MY DEAR MR. HARLEY,—… There are many hopeful signs, as you say, not the least of which is that the Supreme Court has at last been moved to amend its equity rules. The whole agitation for judicial recall will do good because it will not lead to judicial recall but to the securing of a superior order of men on the bench and to simplified procedure. I find that it is better to decide matters promptly and sometimes wrongly than to have long delays. The people have very little confidence in our courts, and this is because of one reason: Our judges are not self-owned; either they are dominated by a political machine or by associations of an even worse character. Few men on the bench are corrupt; many of them are lazy, and others are chosen from the class who feel with property interests exclusively. I am heartily in sympathy with a movement such as that you are promoting. It is in my opinion a very practical way—perhaps the only practical way—of heading off universal judicial recall. This is a Democracy and the people are going to have men and methods adopted that will give them the kind of judicial procedure that they want. They are not going to be unfair unless driven to be radical by intolerable conditions. …
Sincerely yours,
FRANKLIN K. LANE
Immediately after Woodrow Wilson's election in November, telegrams and letters from different parts of the country, and especially from his many friends in California, began to reach Lane asking that he should consider himself available for a Cabinet position, offering support and requesting his permission for them to make a strong effort in his behalf. This he emphatically refused, saying that he was not a candidate, but in spite of his refusals, editorials began to appear in many Western papers.

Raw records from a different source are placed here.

Relaxed structures from a DFT study of these cases:
- an O vacancy near the interface of amorphous HfO2 on amorphous In3GaZn2O8
- an O vacancy with added 2 H near the interface of amorphous HfO2 on amorphous In3GaZn2O8

They can include metastable forms and reference structures, such as a clean host or a free molecule. Learned potentials proposed many of the starting structures, and made any amorphous part.

A periodic cell (Ga10H2Hf40In30O159Zn20), relaxed in r2SCAN:
261
Lattice="11 0 0 0 11 0 0 0 26.6804" pbc="T T T"
O 4.315 5.714 0.317
In 1.726 9.251 0.291
O 5.072 10.966 0.489
Ga 0.819 4.073 0.742
O 3.478 8.238 0.713
O 10.472 5.36 0.858
In 9.608 1.815 0.952
Zn 5.046 1.842 1.065
O 0.424 7.735 1.105
O 6.969 5.275 1.415
Zn 6.898 7.376 1.422
O 8.851 7.32 1.541
O 7.416 9.634 1.465
In 9.618 9.362 1.805
O 0.533 2.603 1.878
O 0.7 10.172 1.913
O 1.917 5.016 2.01
In 4.842 9.487 1.974
In 1.814 0.946 2.105
In 3.658 6.465 2.116
Zn 7.229 0.364 2.337
In 8.862 5.251 2.306
O 3.535 2.153 2.378
Ga 0.74 6.446 2.421
O 9.235 0.379 2.469
O 6.367 2.214 2.52
Zn 5.921 4.08 2.48
O 9.094 3.182 2.723
O 5.385 7.581 2.746
O 3.129 10.395 2.954
Zn 3.006 3.759 3.34
O 2.13 7.313 3.307
O 4.574 4.985 3.476
O 5.791 10.652 3.552
O 10.511 5.848 3.651
Zn 4.31 0.888 3.761
In 1.566 9.221 3.777
Zn 7.744 2.398 3.94
In 10.939 3.424 3.95
O 10.281 9.042 3.891
O 0.701 1.283 4.185
O 7.877 5.604 4.206
In 9.977 0.098 4.515
In 5.769 6.554 4.654
In 9.246 7.347 4.691
O 8.023 0.658 4.927
O 1.83 3.794 4.879
O 7.279 8.051 4.929
In 6.659 9.914 5.349
O 3.536 1.402 5.4
O 7.029 3.07 5.633
O 9.76 3.645 5.646
O 3.872 6.861 5.738
Ga 8.063 4.633 5.823
O 1.897 9.161 5.841
In 1.558 1.462 6.147
In 2.594 5.236 6.211
O 6.295 5.446 6.343
O 4.758 9.708 6.386
O 10.756 0.12 6.504
O 9.902 7.986 6.563
Ga 3.424 8.412 6.591
Ga 4.246 0.445 6.797
Zn 5.465 3.563 6.801
In 7.643 1.439 6.914
Zn 0.32 9.233 6.95
O 7.5 10.366 7.228
O 5.574 1.554 7.393
O 8.781 5.354 7.425
O 0.979 5.549 7.445
O 3.779 4.139 7.482
In 10.511 4.012 7.671
O 2.727 0.472 7.826
O 0.826 2.346 7.946
Ga 9.135 7.092 7.926
O 9.047 2.328 8.113
Zn 6.466 6.017 8.134
O 2.986 8.096 8.422
In 10.332 0.609 8.535
O 6.359 4.052 8.79
O 7.537 7.568 8.763
O 0.531 9.769 8.877
Zn 1.361 6.634 8.985
In 7.042 9.683 9.095
Zn 2.131 2.083 9.34
O 10.373 7.012 9.301
Zn 5.398 1.278 9.355
In 2.638 10.01 9.352
In 4.359 4.448 9.491
O 4.874 10.368 9.641
O 9.085 10.015 9.749
O 7.247 1.177 9.767
In 7.998 3.309 9.797
O 10.005 4.238 9.838
O 5.32 6.406 9.751
O 4.007 2.443 9.888
O 2.691 5.595 10.195
Ga 10.53 8.771 10.25
O 10.411 1.231 10.519
In 3.678 7.435 10.48
O 1.337 7.874 10.701
O 2.315 0.482 10.772
Ga 9.778 5.891 10.817
In 6.985 7.067 10.997
O 6.615 9.106 11.144
In 8.532 0.528 11.247
O 1.677 2.991 11.202
O 7.961 5.236 11.229
O 9.141 7.63 11.357
In 10.625 3.039 11.631
Ga 5.102 10.092 11.579
O 3.519 9.075 11.737
Zn 0.711 0.339 11.766
In 3.57 1.903 11.884
O 8.488 2.666 11.877
In 2.104 4.826 12.091
O 10.861 9.627 12.055
O 4.119 4.01 12.181
O 10.881 5.22 12.203
O 5.455 0.852 12.285
O 5.414 6.761 12.528
In 1.463 8.313 12.751
Zn 8.081 4.247 12.928
O 8.094 10.633 13.039
In 9.199 8.743 13.124
O 10.926 1.455 13.164
Ga 5.075 5.125 13.208
O 2.311 6.449 13.455
O 2.888 1.141 13.735
H 6.466 4.237 13.678
O 5.272 9.806 13.735
O 10.772 7.529 13.92
O 1.259 3.891 13.965
Zn 5.883 7.97 13.989
Hf 6.46 0.329 14.147
O 7.753 7.718 14.124
O 9.196 4.639 14.415
Hf 0.096 5.617 14.383
Zn 3.427 10.325 14.358
H 4.243 1.917 14.453
Zn 9.851 0.691 14.703
Hf 1.233 2.036 14.704
O 2.287 8.762 14.702
O 4.41 5.26 14.948
O 5.1 2 14.966
O 8.144 0.39 15.389
Hf 3.121 6.97 15.371
O 0.552 10.947 15.385
Zn 8.373 6.734 15.588
O 10.464 2.427 15.664
O 4.901 7.949 15.687
Hf 5.777 3.969 15.874
O 1.557 5.816 15.955
O 7.442 2.795 16.223
O 5.894 10.882 16.185

Relaxed structures from a DFT study of Al at the Σ9 (111)/(-1-15)[1-10] asymmetric tilt grain boundary in fcc Cu

They can include metastable forms and reference structures, such as a clean host or a free molecule. Learned potentials proposed many of the starting structures, and made any amorphous part.

A periodic cell (AlCu215), relaxed in r2SCAN with the first 36 atoms held:
216
Lattice="7.5851 0 0 0 13.1378 0 0 6.1468 25.0538" pbc="T T T"
Cu 1.896 10.55 0.314
Cu 4.425 10.55 0.314
Cu 6.953 10.55 0.314
Cu 0.632 3.901 0.611
Cu 3.16 3.901 0.611
Cu 5.689 3.901 0.611
Cu 0.632 8.397 0.719
Cu 3.16 8.397 0.719
Cu 5.689 8.397 0.719
Cu 0.632 12.744 0.746
Cu 3.16 12.744 0.746
Cu 5.689 12.744 0.746
Cu 1.896 1.789 0.836
Cu 4.425 1.789 0.836
Cu 6.953 1.789 0.836
Cu 1.896 6.117 0.781
Cu 4.425 6.117 0.781
Cu 6.953 6.117 0.781
Cu 0.632 15.671 23.063
Cu 3.16 15.671 23.063
Cu 5.689 15.671 23.063
Cu 1.896 9.427 23.231
Cu 4.425 9.427 23.231
Cu 6.953 9.427 23.231
Cu 0.632 18.055 23.549
Cu 3.16 18.055 23.549
Cu 5.689 18.055 23.549
Cu 0.632 11.553 23.761
Cu 3.16 11.553 23.761
Cu 5.689 11.553 23.761
Cu 0.632 7.413 23.896
Cu 3.16 7.413 23.896
Cu 5.689 7.413 23.896
Cu 1.896 13.727 23.872
Cu 4.425 13.727 23.872
Cu 6.953 13.727 23.872
Cu 0.636 9.899 2.623
Cu 3.165 9.9 2.624
Cu 5.693 9.9 2.623
Cu 1.899 12.03 2.744
Cu 4.428 12.031 2.744
Cu 6.956 12.031 2.744
Cu 0.636 1.081 2.835
Cu 3.164 1.081 2.836
Cu 5.693 1.082 2.836
Cu 1.902 3.293 2.789
Cu 4.431 3.293 2.79
Cu 6.959 3.293 2.79
Cu 0.636 5.443 2.806
Cu 3.165 5.443 2.805
Cu 5.693 5.443 2.806
Cu 1.9 7.666 2.761
Cu 4.429 7.667 2.761
Cu 6.957 7.666 2.761
Cu 1.906 9.151 4.748
Cu 4.435 9.152 4.748
Cu 6.963 9.151 4.748
Cu 0.642 6.94 4.816
Cu 3.17 6.94 4.816
Cu 5.699 6.94 4.816
Cu 0.641 11.316 4.784
Cu 3.17 11.317 4.786
Cu 5.698 11.317 4.786
Cu 1.906 13.505 4.847
Cu 4.434 13.505 4.848
Cu 6.963 13.505 4.847
Cu 0.644 2.563 4.866
Cu 3.172 2.563 4.868
Cu 5.7 2.564 4.868
Cu 1.906 4.739 4.88
Cu 4.434 4.74 4.88
Cu 6.963 4.739 4.88
Cu 0.644 8.415 6.833
Cu 3.173 8.416 6.833
Cu 5.702 8.416 6.833
Cu 1.908 10.59 6.849
Cu 4.436 10.591 6.85
Cu 6.965 10.59 6.849
Cu 1.911 1.838 6.929
Cu 4.439 1.839 6.929
Cu 6.967 1.837 6.928
Cu 1.909 6.219 6.889
Cu 4.436 6.22 6.889
Cu 6.964 6.219 6.889
Cu 0.646 12.785 6.864
Cu 3.174 12.788 6.866
Cu 5.703 12.788 6.866
Cu 0.645 4.005 6.961
Cu 3.175 4.006 6.963
Cu 5.7 4.007 6.963
Cu 0.647 5.499 8.94
Cu 3.179 5.497 8.942
Cu 5.701 5.497 8.942
Cu 1.914 7.711 8.911
Cu 4.442 7.713 8.911
Cu 6.969 7.711 8.911
Cu 0.649 9.855 8.931
Cu 3.177 9.857 8.932
Cu 5.706 9.857 8.931
Cu 1.916 12.07 8.876
Cu 4.444 12.072 8.878
Cu 6.972 12.07 8.876
Cu 0.651 14.255 8.967
Cu 3.183 14.26 8.971
Cu 5.705 14.259 8.972
Cu 1.919 3.258 9.079
Cu 4.443 3.256 9.089
Cu 6.967 3.258 9.079
Cu 0.651 7.046 10.938
Cu 3.181 7.04 10.939
Cu 5.707 7.042 10.939
Cu 0.653 11.365 10.874
Cu 3.183 11.363 10.875
Cu 5.708 11.363 10.875
Cu 1.918 4.774 10.975
Cu 4.441 4.761 10.982
Cu 6.963 4.774 10.976
Cu 1.923 13.54 10.974
Cu 4.444 13.545 10.976
Cu 6.966 13.54 10.974
Cu 1.92 9.258 11.128
Cu 4.447 9.254 11.126
Cu 6.976 9.257 11.127
Cu 3.185 15.746 11.425
Cu 5.7 15.746 11.426
Al 0.65 15.758 11.431
Cu 0.643 5.549 12.891
Cu 3.174 5.552 12.893
Cu 5.696 5.552 12.893
Cu 1.915 11.856 12.872
Cu 4.443 11.862 12.871
Cu 6.97 11.856 12.872
Cu 1.907 7.727 13.017
Cu 4.435 7.73 13.018
Cu 6.963 7.727 13.017
Cu 1.925 14.355 13.24
Cu 4.448 14.358 13.234
Cu 6.97 14.354 13.24
Cu 0.649 9.852 13.569
Cu 3.178 9.854 13.57
Cu 5.704 9.854 13.57
Cu 1.912 3.612 13.743
Cu 4.436 3.609 13.732
Cu 6.96 3.611 13.743
Cu 0.65 12.731 14.73
Cu 3.179 12.732 14.732
Cu 5.706 12.733 14.732
Cu 1.904 6.098 14.873
Cu 4.433 6.099 14.875
Cu 6.961 6.098 14.873
Cu 1.915 8.496 15.328
Cu 4.443 8.497 15.33
Cu 6.972 8.496 15.329
Cu 0.648 15.126 15.285
Cu 3.179 15.126 15.284
Cu 5.702 15.127 15.284
Cu 1.91 10.885 15.77
Cu 4.438 10.886 15.771
Cu 6.966 10.886 15.77
Cu 0.639 4.324 15.957
Cu 3.168 4.324 15.957
Cu 5.695 4.324 15.956
Cu 1.911 13.425 16.723
Cu 4.438 13.426 16.725
Cu 6.967 13.425 16.724
Cu 0.643 6.874 16.835
Cu 3.171 6.874 16.835
Cu 5.7 6.873 16.835
Cu 0.644 9.273 17.36
Cu 3.172 9.273 17.36
Cu 5.702 9.272 17.36
Cu 1.906 15.823 17.371
Cu 4.434 15.823 17.372
Cu 6.962 15.823 17.371
Cu 0.64 11.648 17.902
Cu 3.168 11.648 17.902
Cu 5.697 11.648 17.902
Cu 1.903 5.11 18.018
Cu 4.431 5.11 18.019
Cu 6.959 5.11 18.018
Cu 0.642 14.154 18.768
Cu 3.17 14.154 18.77
Cu 5.698 14.154 18.77
Cu 1.906 7.614 18.882
Cu 4.434 7.614 18.881
Cu 6.963 7.614 18.882
Cu 1.902 9.988 19.426
Cu 4.43 9.988 19.425
Cu 6.958 9.988 19.425
Cu 0.638 16.578 19.418
Cu 3.167 16.578 19.419
Cu 5.694 16.578 19.419
Cu 1.901 12.386 19.945
Cu 4.429 12.386 19.945
Cu 6.958 12.387 19.945
Cu 0.635 5.836 20.06
Cu 3.163 5.837 20.06
Cu 5.692 5.837 20.06
Cu 1.903 14.944 20.834
Cu 4.432 14.944 20.835
Cu 6.96 14.944 20.834
Cu 0.637 8.378 21.019
Cu 3.166 8.378 21.019
Cu 5.694 8.377 21.019
Cu 0.63 10.765 21.456
Cu 3.159 10.765 21.456
Cu 5.687 10.765 21.456
Cu 1.897 17.276 21.507
Cu 4.426 17.276 21.508
Cu 6.954 17.276 21.507
Cu 0.638 13.164 21.899
Cu 3.166 13.165 21.899
Cu 5.694 13.164 21.899
Cu 1.897 6.528 22.047
Cu 4.425 6.528 22.048
Cu 6.953 6.528 22.047

A periodic cell (AlCu215), relaxed in r2SCAN with the first 36 atoms held:
216
Lattice="7.5851 0 0 0 13.1378 0 0 6.1468 25.0538" pbc="T T T"
Cu 1.896 10.55 0.314
Cu 4.425 10.55 0.314
Cu 6.953 10.55 0.314
Cu 0.632 3.901 0.611
Cu 3.16 3.901 0.611
Cu 5.689 3.901 0.611
Cu 0.632 8.397 0.719
Cu 3.16 8.397 0.719
Cu 5.689 8.397 0.719
Cu 0.632 12.744 0.746
Cu 3.16 12.744 0.746
Cu 5.689 12.744 0.746
Cu 1.896 1.789 0.836
Cu 4.425 1.789 0.836
Cu 6.953 1.789 0.836
Cu 1.896 6.117 0.781
Cu 4.425 6.117 0.781
Cu 6.953 6.117 0.781
Cu 0.632 15.671 23.063
Cu 3.16 15.671 23.063
Cu 5.689 15.671 23.063
Cu 1.896 9.427 23.231
Cu 4.425 9.427 23.231
Cu 6.953 9.427 23.231
Cu 0.632 18.055 23.549
Cu 3.16 18.055 23.549
Cu 5.689 18.055 23.549
Cu 0.632 11.553 23.761
Cu 3.16 11.553 23.761
Cu 5.689 11.553 23.761
Cu 0.632 7.413 23.896
Cu 3.16 7.413 23.896
Cu 5.689 7.413 23.896
Cu 1.896 13.727 23.872
Cu 4.425 13.727 23.872
Cu 6.953 13.727 23.872
O 6.572 0.695 12.87
In 0.192 7.111 12.853
O 0.881 5.078 13.074
O 0.604 13.08 13.055

A periodic cell (Ga24HIn48O107, charge +1), relaxed in r2SCAN:
180
Lattice="13.2815 0 0 0 13.2815 0 0 0 13.2815" pbc="T T T"
O 3.249 0.707 0.088
O 10.057 8.46 0.105
O 12.731 9.173 0.096
Ga 7.012 11.989 0.149
In 8.61 1.472 0.246
Ga 1.732 1.762 0.245
O 5.491 3.944 0.176
O 8.302 5.008 0.168
In 10.036 6.265 0.248
In 0.071 11.141 0.22
In 3.517 8.977 0.345
In 3.527 12.072 0.315
O 8.785 12.651 0.303
In 12.021 0.813 0.507
In 4.919 1.926 0.48
In 3.194 5.013 0.547
Ga 12.68 4.208 0.636
O 6.861 7.8 0.605
O 0.061 2.441 0.727
O 4.382 6.74 0.698
O 2.118 10.7 1.004
O 5.393 11.968 1.11
O 2.902 2.98 1.176
O 10.432 1.801 1.323
Ga 7.003 4.326 1.264
O 12.21 6.757 1.338
In 8.453 8.754 1.531
O 11.68 12.283 1.543
O 7.625 2.624 1.706
O 7.597 10.725 1.666
In 11.654 8.718 1.883
O 4.457 9.193 2.121
In 9.499 11.81 2.129
O 9.655 6.908 2.249
O 12.004 4.271 2.335
In 5.535 7.33 2.397
O 5.112 1.426 2.489
O 2.778 5.165 2.542
O 13.083 10.311 2.486
O 6.64 5.473 2.651
O 9.993 9.776 2.657
In 5.72 10.766 2.79
In 10.745 2.81 3.095
Ga 2.87 3.31 3.121
In 1.793 10.677 3.088
O 8.834 0.188 3.214
In 7.054 1.226 3.178
Ga 12.314 11.833 3.303
O 2.369 1.37 3.404
In 11.495 5.982 3.376
O 7.213 8.231 3.374
O 3.63 11.532 3.638
In 8.303 6.304 3.719
In 4.066 0.244 3.819
O 9.672 4.635 3.877
O 12.333 1.625 4.031
Ga 2.809 6.234 3.996
O 11.809 8.002 3.959
O 6.207 12.649 3.981
O 1.282 3.505 4.173
O 4.395 3.633 4.239
O 4.47 6.977 4.189
O 10.711 11.711 4.172
O 0.588 12.284 4.19
Ga 0.87 1.679 4.411
O 1.052 6.626 4.361
In 10.486 9.515 4.843
O 5.773 10.112 4.793
O 7.033 2.393 4.902
O 1.882 9.718 4.925
O 10.03 2.18 5.032
In 9.667 0.043 5.098
O 9.019 7.814 5.25
Ga 7.302 8.913 5.158
Ga 0.872 4.891 5.301
O 12.292 5.141 5.257
H 2.819 5.208 5.259
Ga 5.264 2.503 5.41
In 5.224 5.393 5.367
In 0.239 8.214 5.412
In 8.601 3.683 5.497
O 7.319 5.455 5.507
O 8.195 10.586 5.493
Ga 6.71 11.797 5.533
O 12.596 10.059 5.631
In 3.763 10.614 5.642
O 4.52 0.894 5.75
Ga 0.693 11.205 5.812
Ga 11.86 1.861 5.886
O 0.494 1.516 6.248
O 11.189 0.256 6.486
O 2.222 11.922 6.569
O 8.15 12.864 6.553
Ga 11.516 5.655 6.84
O 11.955 7.503 6.835
O 6.801 8.197 6.814
O 5.147 3.649 6.852
O 9.776 5.038 6.945
O 10.303 10.01 6.907
O 5.381 11.679 6.876
O 4.102 9.187 7.022
O 1.32 4.475 7.059
O 4.163 6.085 7.068
In 8.333 6.718 7.072
O 11.687 3.169 7.245
O 1.474 7.735 7.2
Ga 8.902 11.114 7.301
Ga 3.28 7.655 7.446
O 8.363 2.824 7.533
In 1.31 0.214 7.719
In 4.744 0.165 7.79
In 3.29 4.298 7.884
Ga 11.023 8.725 7.938
O 13.147 11.911 7.991
O 3.025 1.28 8.15
In 5.865 9.661 8.055
Ga 10.03 3.426 8.153
In 8.37 0.749 8.405
In 0.12 3.363 8.48
In 6.553 3.583 8.497
O 9.67 7.6 8.512
O 7.644 10.622 8.534
In 11.53 13.235 8.49
O 6.262 1.385 8.578
O 12.274 5.511 8.564
O 7.3 5.632 8.588
In 0.191 7.226 8.737
O 9.751 12.173 8.701
O 10.268 1.624 9.024
O 12.408 9.04 9.136
O 13.233 1.172 9.2
O 3.91 7.561 9.209
O 2.078 3.428 9.402
O 4.775 4.482 9.422
In 5.629 6.493 9.427
O 4.855 10.48 9.669
In 0.292 10.77 9.694
O 9.959 4.149 9.855
O 6.635 8.407 10.029
O 2.134 9.933 10.024
O 4.356 13.084 10.04
In 3.006 1.523 10.241
O 7.919 0.061 10.344
O 1.352 6.462 10.271
In 8.622 7.924 10.266
O 1.668 12.625 10.324
Ga 3.352 11.423 10.359
In 8.45 11.372 10.352
O 12.703 3.772 10.522
O 6.817 3.257 10.627
In 11.371 5.534 10.606
O 9.618 9.7 10.681
In 6.18 1.049 10.81
In 2.707 8.024 10.762
In 10.959 2.455 10.894
In 1.438 4.448 11.131
Ga 0.387 0.512 11.158
Ga 5.643 9.799 11.168
Ga 5.089 4.098 11.344
O 9.395 6.338 11.342
O 12.143 7.321 11.332
In 8.326 4.443 11.423
O 6.164 5.785 11.418
O 4.541 2.265 11.46
O 12.503 11.023 11.467
O 1.495 2.012 11.644
O 11.889 0.785 11.662
O 3.394 4.865 11.798
In 11.318 9.24 11.753
O 4.713 8.357 11.917
O 6.967 10.884 11.887
O 9.224 2.571 11.954
O 3.892 10.778 12.074
O 11.344 4.773 12.724
Ga 5.755 6.986 12.715
O 2.021 7.961 12.71
O 6.536 0.692 12.909
In 0.165 7.124 12.967
O 0.637 13.158 13.145
O 0.913 5.093 13.151

A periodic cell (Ga24HIn48O107, charge +1), relaxed in HSE06:
180
Lattice="13.2815 0 0 0 13.2815 0 0 0 13.2815" pbc="T T T"
O 10.045 8.431 0.112
O 12.71 9.172 0.1
Ga 7.008 11.991 0.136
O 3.243 0.714 0.174
O 5.512 3.906 0.164
O 8.314 4.981 0.15
In 10.014 6.26 0.244
In 0.061 11.131 0.211
In 8.632 1.47 0.258
Ga 1.747 1.798 0.25
In 3.515 8.98 0.336
In 3.528 12.077 0.28
O 8.768 12.662 0.329
In 12.033 0.813 0.514
In 4.937 1.91 0.486
Ga 12.684 4.222 0.638
In 3.18 5.019 0.552
O 6.872 7.785 0.605
O 0.063 2.448 0.715
O 4.385 6.729 0.7
O 2.128 10.707 0.982
O 5.387 11.953 1.084
O 2.906 3.003 1.193
Ga 7.014 4.309 1.251
O 10.448 1.779 1.356
O 12.255 6.774 1.373
In 8.45 8.751 1.535
O 11.666 12.28 1.535
O 7.632 2.604 1.701
O 7.594 10.716 1.663
In 11.657 8.71 1.889
O 4.474 9.192 2.094
In 9.485 11.806 2.133
O 9.665 6.888 2.249
O 11.995 4.282 2.331
In 5.545 7.326 2.388
O 5.133 1.417 2.49
O 2.758 5.18 2.54
O 13.094 10.3 2.46
O 6.669 5.479 2.616
O 9.997 9.774 2.645
In 5.712 10.777 2.774
In 1.807 10.687 3.047
In 10.765 2.818 3.107
Ga 2.878 3.334 3.137
O 8.817 0.155 3.241
In 7.065 1.228 3.192
Ga 12.307 11.804 3.272
In 11.492 5.986 3.376
O 7.217 8.219 3.368
O 2.385 1.407 3.453
O 3.623 11.555 3.638
In 8.304 6.296 3.714
In 4.071 0.26 3.818
O 9.676 4.635 3.889
Ga 2.821 6.229 4.003
O 11.804 8.003 3.966
O 6.202 12.651 3.975
O 12.353 1.676 4.06
O 0.59 12.26 4.132
O 1.298 3.54 4.2
O 4.413 3.657 4.236
O 4.486 6.959 4.17
O 10.72 11.699 4.169
Ga 0.885 1.73 4.446
Cu 1.012 3.081 17.869
Cu -5.062 5.085 17.888
Cu -1.042 5.095 17.885
Cu 3.079 5.093 17.89
Cu -3.055 7.107 17.869
Cu 5.073 7.109 17.871
Cu 1.011 7.172 17.866
Cu -5.064 9.163 17.89
Cu -0.976 9.165 17.88
Cu 3.016 9.164 17.883
Cu 7.108 9.163 17.888
Cu -3.055 11.229 17.872
Cu 1.008 11.167 17.866
Cu -1.04 13.224 17.889
Cu 1.013 15.257 17.869

O in place of one La atom (Cu16La31Li16O33Se32, charge -4, atomic moments summing to 0.7 μB), relaxed in r2SCAN:
128
Lattice="8.148 8.148 0 -8.148 8.148 0 0 0 17.8973" pbc="T T T"
Se 1.02 1.02 1.374
Se -3.053 5.094 1.426
Se 1.023 5.14 1.38
Se 5.095 5.096 1.427
Se -3.006 9.171 1.382
Se 5.048 9.17 1.382
Se 1.022 13.199 1.381
Se 1.02 9.17 1.455
La -0.983 3.024 3.188
La 3.024 3.024 3.186
La -1.023 7.126 3.193
La 3.064 7.125 3.192
La -5.124 7.165 3.188
La 7.164 7.165 3.187
La -1.023 11.212 3.191
La 3.064 11.212 3.193
O 1.021 3.257 4.183
O -4.891 9.169 4.184
O 6.932 9.168 4.185
O 1.02 15.08 4.184
O -1.033 5.124 4.375
O 3.075 5.125 4.375
O -3.024 7.114 4.375
O 1.02 7.138 4.386
O 5.064 7.115 4.374
O -1.01 9.169 4.387
O 3.05 9.168 4.389
O -3.023 11.223 4.374
O 1.02 11.198 4.386
O 5.064 11.222 4.375
O -1.033 13.212 4.375
O 3.075 13.212 4.377
La 1.022 5.02 5.578
La -3.052 5.094 5.617
La 5.095 5.095 5.618
La -3.127 9.169 5.579
La 1.019 9.168 5.616
La 5.169 9.168 5.58
La 1.019 13.316 5.58
Se -1.17 3.207 7.343
Se -4.94 6.978 7.344
Se 6.98 6.982 7.345
Se -4.942 11.352 7.342
Se -0.992 7.155 7.444
Se 3.031 7.154 7.443
Se -0.994 11.179 7.443
Se 3.03 11.178 7.443
Li -0.808 1.019 8.575
Li 1.018 2.837 8.558
Li -7.129 7.34 8.574
Li -5.307 9.165 8.564
O 1.019 1.018 8.695
Li -3.054 3.058 8.941
Li -5.09 5.094 8.938
Li -1.019 5.091 8.939
Li 3.056 5.089 8.938
Li -3.057 7.128 8.942
Li 5.094 7.127 8.941
Li -1.031 9.167 8.948
Li 3.067 9.166 8.948
Li -3.059 11.204 8.942
Li -1.021 13.242 8.937
Li 1.019 7.117 8.952
Li 1.018 11.216 8.951
Se -3.056 5.092 10.545
Se 1.018 5.057 10.497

To Charles K. McClatchy Sacramento Bee
Washington, November 25, 1912
MY DEAR CHARLES,—I received your note and this morning have a copy of the paper containing the cartoon on "Unfinished Business," the original of which, by the way, I should like to have for my library. …
I know absolutely nothing about the suggestion made by the Call as to my being appointed to the Cabinet. I rather think that it was Ernest Simpson's friendly act, though I have not heard from him at all. Three men have been to me from the Coast who wanted to be in the Cabinet, and I have told each one the same thing:—That I was not a candidate; that no one would speak to the President for me with my consent; but that I would not say that I would not accept an appointment, because I would do almost anything to make Wilson's administration a success, for I believe that he has faced the right way and the only difficulty that he will have will be in securing strong enough support to carry out his own policies. I think he lacks somewhat in adroitness and that his campaign was much less radical than he would voluntarily have made it. I do not know him and shall not go near him unless he sends for me. If he does send for me I shall tell him the truth regarding anybody of whom he speaks to me. I shall advocate nobody. I am not going to be a job peddler or solicitor. My present position makes all the demand upon my imagination, initiative, and capacity that my abilities justify. I could not work any harder or do any better work for the people in any position that the Government has to give. I am not at all enamored of the honor of a Cabinet place.
Now, I am talking to you in the utmost frankness as if you were sitting just across the table from me. Of course what I am saying to you is absolutely private and personal. …
We will just let this matter rest "on the knees of the gods," and I shall try to serve with as little personal ambition moving me as is possible with a man who has some temperament.